Text passage section start

Re: [PATCH net-next v1 7/7] net: usb: lan78xx: Enable EEE support with phylink integration

From: Oleksij Rempel
Date: Thu Jan 09 2025 - 12:13:32 EST


On Wed, Jan 08, 2025 at 03:15:52PM +0000, Russell King (Oracle) wrote:
> On Wed, Jan 08, 2025 at 03:23:37PM +0100, Oleksij Rempel wrote:
> > Yes, otherwise every MAC driver will need to do it in the
> > ethtool_set_eee() function.
>
> I've had several solutions, and my latest patch set actually has a
> mixture of them in there (which is why I'm eager to try and find a way
> forward on this, so I can fix the patch set):
>
> 1. the original idea to address this in Marvell platforms was to limit
> the LPI timer to the maximum representable value in the hardware,
> which would be 255us. This ignores that the hardware uses a 1us
> tick rate for the timer at 1G speeds, and 10us for 100M speeds.
> (So it limits it to 260us, even though the hardware can do 2550us
> at 100M speed). This limit was applied by clamping the value passed
> in from userspace without erroring out.
>
> 2. another solution was added the mac_validate_tx_lpi() method, and
> implementations added _in addition_ to the above, with the idea
> of erroring out for values > 255us on Marvell hardware.
>
> 3. another idea was to have mac_enable_tx_lpi() error out if it wasn't
> possible to allow e.g. falling back to a software timer (see stmmac
> comments below.) Another reason for erroring out applies to Marvell
> hardware, where PP2 hardware supports LPI on the GMAC but not the
> XGMAC - so it only works at speeds at or below 2.5G. However, that
> can be handled via the lpi_capabilities, so I don't think needs to
> be a concern.
>
> > The other question is, should we allow absolute maximum values, or sane
> > maximum? At some point will come the question, why the EEE is even
> > enabled?
>
> As referenced above, stmmac uses the hardware timer for LPI timeouts up
> to and including 1048575us (STMMAC_ET_MAX). Beyond that, it uses a
> normal kernel timer which is:
>
> - disabled (and EEE mode reset) when we have a packet to transmit, or
> EEE is disabled
> - is re-armed when cleaning up from packet transmission (although
> it looks like we attempt to immediately enter LPI mode, and would
> only wait for the timer if there are more packets to queue... maybe
> this is a bug in stmmac's implementation?) or when EEE mode is first
> enabled with a LPI timer longer than the above value.
>
> So, should phylink have the capability to switch to a software LPI timer
> implementation when the LPI timeout value exceeds what the hardware
> supports?

No, i'll list my arguments later down.

> To put it another way, should the stmmac solution to this be
> made generic?

May be partially?

> Note that stmmac has this software timer implementation because not
> only for the reason I've given above, but also because cores other than
> GMAC4 that support LPI do not have support for the hardware timer.

There seems to be a samsung ethernet driver which implements software
based timer too.

> > The same is about minimal value, too low value will cause strong speed
> > degradation. Should we allow set insane minimum, but use sane default
> > value?

Text passage section end

● Required action
In the message about EEE support for lan78xx, up to what LPI timeout value does stmmac use the hardware timer?

Provided material section start

(010)-oriented wurtzite-derived MgGeN$_2$ surface, 16.6 Å film / PBE0@PBE / ionisation energy: 6.78 eV
(11-20)-oriented In$_2$SbBi surface in R3m, No. 160, 4.8 Å film / HSE06 / ionisation energy: 4.94 eV
Ge3Si in P63mc, (10-10) surface, 6.9 Å film, hydrogen-capped / HSE06 / ionisation energy: 5.00 eV
CoZn$_3$Br$_8$, two-dimensional crystal / r2SCAN / ionisation energy: 6.97 eV
Ga2AlP3 in P3m1, (11-20) surface, 3.9 Å film / PBE / ionisation energy: 5.74 eV
(100)-oriented Cd$_2$SnF$_6$ surface in I4/mmm, No. 139, 4.0 Å film / PBE / ionisation energy: 5.98 eV
MgZnO2 in R3m, (11-20) surface, 9.8 Å film / PBE / ionisation energy: 5.54 eV
(11-20)-oriented CuPt-ordered Al$_{0.5}$Ga$_{0.5}$As surface in R3m, No. 160, 6.0 Å film / r2SCAN / ionisation energy: 5.44 eV
(010)-oriented TiSc$_2$SiO$_7$ surface in Cm, No. 8, 8.6 Å film / WC / ionisation energy: 6.37 eV
(110)-oriented TiCs$_2$Cl$_4$Br$_2$ surface in Imm2, No. 44, 6.0 Å film / PBE / ionisation energy: 6.32 eV
(10-10)-oriented ordered Cd$_{0.5}$Mg$_{0.5}$O surface in R-3m, No. 166, 5.4 Å film / PBE / ionisation energy: 4.33 eV
ZnSiAsSb, (11-20) slab, about 8 Å thick (on the ordered crystal's own axes), with Bi for the outermost As / PBEsol / ionisation energy: 4.43 eV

Crystal, Space group, Case, Method, Remark, Result, observed
low-cristobalite AlPO4, "C2221, no. 20", -, OFR2, -, average volume per atom 14 A^3/atom, "AlPO4 (P3221): volume 12.88 Å³/atom (298 K, diffraction)"
rhombohedral YGaH6, "R-3m, no. 166", -, r2SCAN, -, electronic density of states near the Fermi level (within about 0.2 eV) 0.068 states/eV per atom, -
NiAl4Ge, P4/mmm, -, PBEsol, -, K_0 95 GPa, -
tetragonal SrAg2S2, "I4/mmm, no. 139", -, PBEsol, -, m_e* 0.14 m_e, -
orthorhombic Ag2GeO3, "P212121, no. 19", -, HSE06, -, average volume per atom 15 A^3/atom, -
hexagonal Sr2PdGa3, "P-6m2, no. 187", -, MS-PBEl, -, E_form -0.6 eV/atom, -
trigonal RbZnGaBr6, "P312, no. 149", -, PET-OMAD-S (machine-learned potential), -, minimum optical phonon frequency ω_min at the Γ point (imaginary modes negative) 45.36 cm^-1, -
monoclinic ZrFePt2, "C2/m, no. 12", -, HSE06, -, electronic density of states near the Fermi level (within about 0.4 eV) 0.402 states/eV per atom; spin polarization around the Fermi energy -21.18 %; max. atomic spin moment m_s 3.198 μB, -
ZnGeO3 ilmenite, -, -, PBEsol, -, E_form -1.7 eV/atom, -
HfNbCAl, P63mc, -, MS2, -, electronic density of states near the Fermi level (within about 0.2 eV) 0.291 states/eV per atom, -
tetragonal RuPt2Zn, "I-4m2, no. 119", -, PET-OMat-S (machine-learned potential), without LO-TO splitting, highest-frequency Γ mode without LO–TO splitting 215 cm^-1, -
tetragonal Cs2MgPbSe4, "I-42m, no. 121", -, HSE06, -, calculated E_g 2.1 eV, -
rhombohedral Nb2Ru3Sn2, "R3m, no. 160", -, r2SCAN, doubtful: the gap is so narrow that the bands may be inverted, hole effective mass m_h* harmonically averaged over directions 0.969 m_e, -
rhombohedral BaSnO3, "R-3c, no. 167", -, MACE-MPA-0 (machine-learned potential), -, average volume per atom 15 A^3/atom, BaSnO3 (Pm-3m): volume 13.87 Å³/atom (diffraction)
cubic Rb4ClBr3, "Pm-3m, no. 221", +1.2% [110] uniaxial strain, PBEsol+D3(BJ), -, minimum optical phonon frequency ω_min at the Γ point (imaginary modes negative) 29.13 cm^-1, -
rhombohedral KScTe2, "R-3m, no. 166", -, HISS, -, calculated E_g 2.0 eV, -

Provided material section end

● Answer to this problem
Up to and including 1048575us (STMMAC_ET_MAX).